WHAT TO DO: Lines from the start of the data through the line containing "DFT-PBEsol predicts that a" must be given again exactly. Leave the others out.

AVAILABLE DATA:
Computed values

DFT-PBEsol predicts that a Li dopant on a Co site in delafossite PdCoO<sub>2</sub> (R-3m, no. 166) (1/7 substitution) has a DOS within ~0.4 eV of E<sub>F</sub> of 0.594 states/eV per atom, a spin polarization near the Fermi level of -4.65 % and a highest spin moment of any atom of 0.043 μB.

vdW-DF2 gives neutral C in an interstitial position in tetragonal Ir-Cu compound IrCu<sub>8</sub> (I4/mmm, no. 139) (supercell size: 27 atoms) a DOS within ~0.4 eV of E<sub>F</sub> of 0.294 states/eV per atom.

DFT (r2SCAN) predicts that a neutral S-on-Cr antisite in CuZnCr4S8 (I-4m2) (28-atom cell) has a DOS within ~0.4 eV of E<sub>F</sub> of 0.191 states/eV per atom, a spin polarization near the Fermi level of 83.67 %, a cell spin magnetic moment of 20 μB and a highest spin moment of any atom of 3.001 μB.

DFT-PBEsol gives a neutral Bi-site vacancy (site 1 of 3) in tetragonal La-Rh-Ag-Bi compound La<sub>2</sub>RhAgBi<sub>4</sub> (P-4m2, no. 115) (supercell size: 32 atoms) a DOS within ~0.4 eV of E<sub>F</sub> of 0.634 states/eV per atom.

hybrid DFT (HSE06) predicts that neutral H in an interstitial position in monoclinic Ge<sub>4</sub>Si<sub>11</sub>C (Cm, no. 8) (supercell size: 32 atoms) has a DOS within ~0.4 eV of E<sub>F</sub> of 0.066 states/eV per atom.

DFT (r2SCAN) predicts that Cu3AsTe4 (I-42m) has a DOS within ~0.4 eV of E<sub>F</sub> of 0.389 states/eV per atom.

r2SCAN+rVV10 gives monoclinic Sc-Fe-Ga compound ScFe<sub>5</sub>Ga<sub>7</sub> (Cm, no. 8) a DOS within ~0.4 eV of E<sub>F</sub> of 0.428 states/eV per atom, a spin polarization near the Fermi level of -17.15 % and a highest spin moment of any atom of 2.706 μB.

DFT (LDA) gives a neutral Au-on-In antisite (next to 3 Ag, 5 Au and 2 In) in Au3Ag2In3 (C2/m) (24-atom cell) a DOS within ~0.4 eV of E<sub>F</sub> of 0.322 states/eV per atom.

BEEF-vdW gives Nb9Mo7 (Pm-3m) a DOS within ~0.4 eV of E<sub>F</sub> of 0.788 states/eV per atom.

BEEF-vdW predicts that a neutral S vacancy (site 2 of 2) in NiAgS4 (P2/c) (24-atom cell) has a DOS within ~0.4 eV of E<sub>F</sub> of 0.491 states/eV per atom.

DFT-PBEsol predicts that Rh substituting for Ir in MgIrP (P21/c) (1 in 8) has a DOS within ~0.4 eV of E<sub>F</sub> of 0.228 states/eV per atom.

vdW-DF2 gives tetragonal Ni-Al compound NiAl (I4<sub>1</sub>/amd, no. 141) a DOS within ~0.4 eV of E<sub>F</sub> of 0.274 states/eV per atom.

DFT (r2SCAN) gives a neutral Si-site vacancy (site 3 of 3) in tetragonal lanthanum nickel zinc silicide La<sub>2</sub>Ni<sub>3</sub>ZnSi<sub>4</sub> (P-4m2, no. 115) (supercell size: 30 atoms) a DOS within ~0.4 eV of E<sub>F</sub> of 0.472 states/eV per atom.

DFT (r2SCAN) predicts that a neutral Cu antisite on the In site in tetragonal copper indium oxide Cu<sub>2</sub>InO<sub>4</sub> (I4<sub>1</sub>/a, no. 88) (supercell size: 28 atoms) has a DOS within ~0.4 eV of E<sub>F</sub> of 0.276 states/eV per atom, a spin polarization near the Fermi level of -0.25 %, a cell spin magnetic moment of 1.898 μB and a highest spin moment of any atom of 0.636 μB.

EV93 gives tetragonal Mg-Rh-In compound MgRh<sub>4</sub>In<sub>3</sub> (I4/mmm, no. 139) a DOS within ~0.4 eV of E<sub>F</sub> of 0.262 states/eV per atom.

DFT (r2SCAN) gives a Hf dopant on an Y site (18-fold site) in hexagonal yttrium palladium gold boride YPd<sub>3</sub>AuB (P6/mmm, no. 191) (1/6 substitution) a DOS within ~0.4 eV of E<sub>F</sub> of 0.405 states/eV per atom.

Crystal, Symmetry, System, observed, Method, Result
NO2, "P-1, triclinic", at 4.5 GPa, "NO2 (solid, Im-3) at ambient pressure: density 1.979 g/cm³ (78 K)", HSE06+D3, unit-cell parameter a 3.718 angstrom; lattice parameter b 3.754 angstrom; c lattice constant 4.857 angstrom; crystallographic density Dx 2.364 g/cm^3; ⟨dNN⟩ 1.186 angstrom
V2Te9, "C2/c, monoclinic", -, -, r2SCAN+D3(BJ), unit-cell parameter a 11.30 angstrom; lattice parameter b 13.53 angstrom; c lattice constant 8.901 angstrom; crystallographic density Dx 6.131 g/cm^3; ⟨dNN⟩ 2.731 angstrom; β (conventional cell) 95.30 °
Mo2V3, "R-3m, rhombohedral", -1.5% uniaxial strain along [11-20], -, r2SCAN, unit-cell parameter a 4.248 angstrom; c lattice constant 13.70 angstrom; crystallographic density Dx 8.106 g/cm^3; ⟨dNN⟩ 2.577 angstrom; minimum first-shell distance around V 2.571 angstrom; distance from V to its farthest first-shell neighbor 3.063 angstrom
GaInP2, "P3m1, trigonal", -1.5% biaxial strain in the (0001) plane, -, r2SCAN, unit-cell parameter a 3.939 angstrom; c lattice constant 20.00 angstrom; crystallographic density Dx 4.568 g/cm^3; ⟨dNN⟩ 2.409 angstrom; minimum first-shell distance around Ga 2.355 angstrom; distance from Ga to its farthest first-shell neighbor 2.400 angstrom
tetragonal Nb5Ge3, -, at 10 GPa, "Nb5Ge3 (W5Si3 type, I4/mcm) at ambient pressure: a = 10.146, c = 5.136 Å, density 8.55 g/cm³ (X-ray density)", r2SCAN, unit-cell parameter a 6.587 angstrom; c lattice constant 11.82 angstrom; crystallographic density Dx 8.836 g/cm^3; ⟨dNN⟩ 2.591 angstrom; minimum first-shell distance around Ge 2.499 angstrom; distance from Ge to its farthest first-shell neighbor 2.955 angstrom
V3WO8, "Cmmm, orthorhombic", -, -, r2SCAN, unit-cell parameter a 6.475 angstrom; lattice parameter b 6.567 angstrom; c lattice constant 5.842 angstrom; crystallographic density Dx 6.213 g/cm^3; ⟨dNN⟩ 1.924 angstrom; minimum first-shell distance around W 1.930 angstrom
ZnRb2GeSe4, "I-42m, tetragonal", -, -, HSE06, unit-cell parameter a 8.359 angstrom; c lattice constant 6.659 angstrom; crystallographic density Dx 4.460 g/cm^3; ⟨dNN⟩ 2.634 angstrom
Hg3SeTe2, "C2, monoclinic", -, -, PBEsol, unit-cell parameter a 7.608 angstrom; lattice parameter b 4.491 angstrom; c lattice constant 9.981 angstrom; crystallographic density Dx 9.114 g/cm^3; ⟨dNN⟩ 2.651 angstrom; β (conventional cell) 90.50 °
C6H3I3, "P2_12_12_1, orthorhombic", at 6 GPa, "C6H3I3 (P212121): a = 4.329, b = 14.224, c = 14.515 Å (161 K, diffraction, on the paper's own axes)", HSE06+D3, unit-cell parameter a 3.883 angstrom; lattice parameter b 13.20 angstrom; c lattice constant 13.49 angstrom; crystallographic density Dx 4.378 g/cm^3; ⟨dNN⟩ 1.400 angstrom; minimum first-shell distance around C 1.079 angstrom
NbWMo, C2/m, at 16 GPa, -, r2SCAN, unit-cell parameter a 9.424 angstrom; lattice parameter b 4.441 angstrom; c lattice constant 5.457 angstrom; crystallographic density Dx 13.27 g/cm^3; ⟨dNN⟩ 2.708 angstrom; shortest distance between tungsten and a neighbouring atom 2.701 angstrom
PdPt3Hf4, "Pm, monoclinic", -, -, r2SCAN, unit-cell parameter a 5.420 angstrom; lattice parameter b 4.294 angstrom; c lattice constant 6.722 angstrom; crystallographic density Dx 15.68 g/cm^3; ⟨dNN⟩ 2.749 angstrom; β (conventional cell) 107.9 °
C6H8N2, P21/c, at 6 GPa, -, r2SCAN+D3(BJ), unit-cell parameter a 4.950 angstrom; lattice parameter b 4.572 angstrom; c lattice constant 10.05 angstrom; crystallographic density Dx 1.646 g/cm^3; ⟨dNN⟩ 1.145 angstrom; minimum first-shell distance around N 1.325 angstrom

ANSWER BOX:
Computed values

DFT-PBEsol predicts that a Li dopant on a Co site in delafossite PdCoO<sub>2</sub> (R-3m, no. 166) (1/7 substitution) has a DOS within ~0.4 eV of E<sub>F</sub> of 0.594 states/eV per atom, a spin polarization near the Fermi level of -4.65 % and a highest spin moment of any atom of 0.043 μB.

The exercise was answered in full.